Problem statement
According to the text on the Evaluator below, where does the service log its evaluation results?

Selected passage
*** Block opens ***
Skip to content

Evaluator

Relevant Source Files

The Evaluator is an autonomous service in the Templar framework that continuously assesses model performance by running standardized benchmark tasks on the latest checkpoints. It operates independently from miners and validators, providing objective measurements of model capabilities throughout the training process.

Sources: scripts/evaluator.py:1-40

The Evaluator performs the following key functions:

  1. Monitors for new model checkpoints by window number
  2. Downloads and loads the latest checkpoint
  3. Executes standardized benchmark tasks (e.g., ARC, MMLU, Winogrande)
  4. Logs evaluation results to InfluxDB for monitoring and analysis
  5. Manages resources efficiently for continuous operation

Unlike miners that generate gradients or validators that assess gradient quality, the Evaluator focuses exclusively on measuring the end-to-end capabilities of the current model against established benchmarks.

flowchart TD
    subgraph "Evaluator Service"
        Monitor["Monitor Checkpoints"] --> Detect["Detect New Checkpoint"]
        Detect --> Load["Load Latest Model"]
        Load --> Evaluate["Run Benchmarks"]
        Evaluate --> Log["Log Results"]
        Log --> Cleanup["Clean Resources"]
        Cleanup --> Monitor
    end

    subgraph "External Components"
        R2["Checkpoint Storage"]
        InfluxDB["InfluxDB Metrics"]
        LMEval["LM Evaluation Harness"]
    end

    Load <--> R2
    Evaluate <--> LMEval
    Log --> InfluxDB

Sources: scripts/evaluator.py:125-147 , scripts/evaluator.py:559-568

The Evaluator operates as a standalone service that interacts with the Templar checkpoint storage system and metrics infrastructure. It leverages the Language Model Evaluation Harness (lm-eval) to execute standardized benchmarks.

classDiagram
    class Evaluator {
        -config: bt.Config
        -netuid: int
        -model: LlamaForCausalLM
        -metrics_logger: MetricsLogger
        -last_eval_window: int
        -comms: tplr.comms.Comms
        +__init__()
        +update_state()
        +load_latest_model()
        +_run_lm_eval()
        +_process_results()
        +_evaluate()
        +run()
        +cleanup()
    }

    class Comms {
        +get_latest_checkpoint()
        +get_commitments()
        +update_peers_with_buckets()
        +get_start_window()
    }

    class MetricsLogger {
        +log()
    }

    class LlamaForCausalLM {
        +save_pretrained()
        +load_state_dict()
*** Block closes ***
Source data
*** Block opens ***
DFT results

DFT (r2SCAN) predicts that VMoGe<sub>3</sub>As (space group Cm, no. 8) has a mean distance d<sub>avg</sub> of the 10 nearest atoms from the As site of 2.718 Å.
*** Block closes ***
*** Block opens ***
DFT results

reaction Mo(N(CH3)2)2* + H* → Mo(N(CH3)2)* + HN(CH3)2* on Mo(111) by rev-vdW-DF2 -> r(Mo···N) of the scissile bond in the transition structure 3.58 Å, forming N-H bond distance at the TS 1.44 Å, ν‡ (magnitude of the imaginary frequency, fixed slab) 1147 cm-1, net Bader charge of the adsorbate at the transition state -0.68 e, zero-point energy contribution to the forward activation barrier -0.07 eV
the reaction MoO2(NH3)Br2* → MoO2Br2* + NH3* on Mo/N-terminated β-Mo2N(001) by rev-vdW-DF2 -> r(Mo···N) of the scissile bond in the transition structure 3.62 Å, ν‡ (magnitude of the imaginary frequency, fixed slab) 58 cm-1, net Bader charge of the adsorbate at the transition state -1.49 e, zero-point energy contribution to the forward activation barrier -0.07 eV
*** Block closes ***
Your solution
It logs them to InfluxDB.